Dunavant Expands Into China While Bolstering the Company Stateside
By Don Wade, Memphis Daily News
With a strong presence on the Gulf Coast and in the Southeast, the acquisition of a private customs brokerage company in Mobile, Alabama, made sense for Memphis-based Dunavant Global Logistics Group LLC.
But so did the opening of Dunavant International Freight Agency in Shenzhen and Hong Kong, China.
Lillian C. Brining, president of J.M. Brining, said Dunavant was appealing because of its reputation for integrity, adding, “We are confident in their approach.”
As for the international expansion, Dunavant had been looking to return to China for some time.
“In our cotton-trading days, we had offices in China,” said Woodson Dunavant, vice president for marketing and development. “So this is going back to the well, so to speak.”
Once upon a time, Dunavant was the largest raw cotton trader in the world. In 2010, however, the cotton operation was sold.
These recent moves point to the company remaining aggressive. Dunavant has seven locations in major port and intermodal cities and about a dozen truck terminal sites. Dunavant Global Logistics offers supply chain and logistics management around the world, including intermodal and truck operations, warehousing and equipment leasing.
Business comes on both a short-term and long-term basis. If, for example, someone needs a one-time transport of freight from Savannah, Georgia, to Atlanta, Dunavant can do that on a transactional basis.

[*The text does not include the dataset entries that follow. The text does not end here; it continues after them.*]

Relaxed structures: Ta6FeAl2

In Ta6FeAl2, a fraction x of the Al atoms was replaced by Ga. Every composition used one cell of 9 atoms with 2 of these sites, and the atoms and the lattice relaxed.

Ta6FeAl2 (P-62m), unstable to distortion according to a learned potential, relaxed in MS-B86bl (VASP):
{"group": "P-62m", "cell": {"a": 7.324, "c": 3.206}, "sites": [["Al", "2d", "1/3", "2/3", 0.5], ["Fe", "1a", 0, 0, 0], ["Ta", "3f", 0, 0.4013, 0], ["Ta", "3g", 0, 0.7464, 0.5]]}

Ta6FeAlGa (P-6), relaxed in PBEsol (GPAW):
{"group": "P-6", "cell": {"a": 7.237, "c": 3.248}, "sites": [["Al", "1d", "1/3", "2/3", 0.5], ["Fe", "1e", "2/3", "1/3", 0], ["Ga", "1b", 0, 0, 0.5], ["Ta", "3j", 0.0695, 0.332, 0], ["Ta", "3k", 0.4126, 0.3328, 0.5]]}

Ta6FeAlGa (P-6), relaxed in MS-B86bl (VASP):
{"group": "P-6", "cell": {"a": 7.24, "c": 3.254}, "sites": [["Al", "1d", "1/3", "2/3", 0.5], ["Fe", "1e", "2/3", "1/3", 0], ["Ga", "1b", 0, 0, 0.5], ["Ta", "3j", 0.0696, 0.3304, 0], ["Ta", "3k", 0.4129, 0.3326, 0.5]]}

Ta6FeGa2 (P-62m), relaxed in PBEsol (GPAW):
{"group": "P-62m", "cell": {"a": 7.195, "c": 3.271}, "sites": [["Fe", "1a", 0, 0, 0], ["Ga", "2d", "1/3", "2/3", 0.5], ["Ta", "3f", 0, 0.405, 0], ["Ta", "3g", 0, 0.7464, 0.5]]}

Ta6FeGa2 (P-62m), relaxed in MS-B86bl (VASP):
{"group": "P-62m", "cell": {"a": 7.188, "c": 3.277}, "sites": [["Fe", "1a", 0, 0, 0], ["Ga", "2d", "1/3", "2/3", 0.5], ["Ta", "3f", 0, 0.4064, 0], ["Ta", "3g", 0, 0.7467, 0.5]]}
Relaxed structures: Sb4SSeTe4

Sheets with different numbers of (100) layers were taken from layered Sb4SSeTe4, stacked as in the bulk. Indices refer to the conventional cell of the ordered crystal (C2/m). On the hexagonal axes of the simpler crystal in which S and Se aren't told apart, (100) is of the type {0001}. Each sheet stands free in vacuum, and its atoms and in-plane lattice relaxed.

A sheet of Sb4SSeTe4 (C2/m), 1 layer, relaxed in PBE+D3(BJ) (VASP):
10
Lattice="4.142 0 0 0 7.1784 0 0 0 20.0019" pbc="T T F"
Te 0 2.403 6.474
Te 2.071 5.969 6.561
Sb 2.071 1.226 8.249
Sb 0 4.745 8.311
Se 0 0 10.001
S 2.071 3.589 10.001
Sb 0 2.433 11.691
Sb 2.071 5.953 11.753
Te 2.071 1.21 13.441
Te 0 4.775 13.528

A sheet of Sb4SSeTe4 (C2/m), 2 layers, relaxed in PBE+D3(BJ) (VASP):
20
Lattice="4.1517 0 0 0 7.1904 0 0 0 29.7136" pbc="T T F"
Te 0 2.409 6.455
Te 2.076 5.979 6.542
Sb 2.076 1.231 8.224
Sb 0 4.756 8.287
Se 0 0.005 9.969
S 2.076 3.595 9.97
Sb 0 2.439 11.658
Sb 2.076 5.964 11.706
Te 2.076 1.209 13.41
Te 0 4.793 13.488
Te 2.076 3.6 16.226
Te 0 7.183 16.304
Sb 0 2.429 18.008
Sb 2.076 5.954 18.055
Se 2.076 1.197 19.744
S 0 4.798 19.744
Sb 2.076 3.637 21.427
Sb 0 7.161 21.49
Te 0 2.414 23.172
Te 2.076 5.983 23.259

If a company needs product stored in a Dunavant warehouse, then a long-term contractual agreement is possible.
The industry, McDuffie says, is ever-competitive and takes in a lot of territory and possibilities.
“Logistics is a broad term,” he said. “So is supply chain.”
While some on the outside might question expansion, especially into a market such as China, it’s very much a calculated move.
“No doubt, the global economy has had some downside pressure on it,” McDuffie said. “But from the standpoint of expansion, we continue to grow our business organically. We’re picking up competitive market share. China, their economy is not growing as fast as it was, but it’s still growing. And we’re not just coming over for China. We move a lot of product in and out of other Asian countries.”
Over the last 15 years, the industry has seen both increased regulation – especially in trucking – and rising insurance costs.
Naturally, the price of doing business is always uppermost in clients’ minds. But it is not the only factor.
“We’re not a 5,000-employee operation,” said Dunavant. “We’re small, nimble, quick. Obviously, we’ve got to be market-competitive. But we definitely have clients willing to pay X percent more because of service they demand and we provide.”
Having worked on the shipping side of the industry, McDuffie knows that doesn’t mean customers will pay 10 or 15 percent more. It means they will pay 1 percent, 2 percent more – maybe – if they believe the value is there.
“The margin of error in our business is very small,” he said.
Further expansion is always a possibility and this expansion was a way to enhance convenience in many respects.
“We are not only expanding services and space,” McDuffie said, “but we are increasing efficiency for our international clientele.”
Meanwhile, McDuffie calls being headquartered in Memphis a “competitive advantage.” Memphis is No. 2, behind Chicago, in moving freight, Dunavant said, and in some cases is preferred over Chicago, where it can take a full day just to move freight from one side to the other because of traffic congestion.
Memphis offers an alternative. Which is also what Dunavant tries to do across all its platforms.
“How you differentiate yourself,” McDuffie said, “is providing solutions to customers.”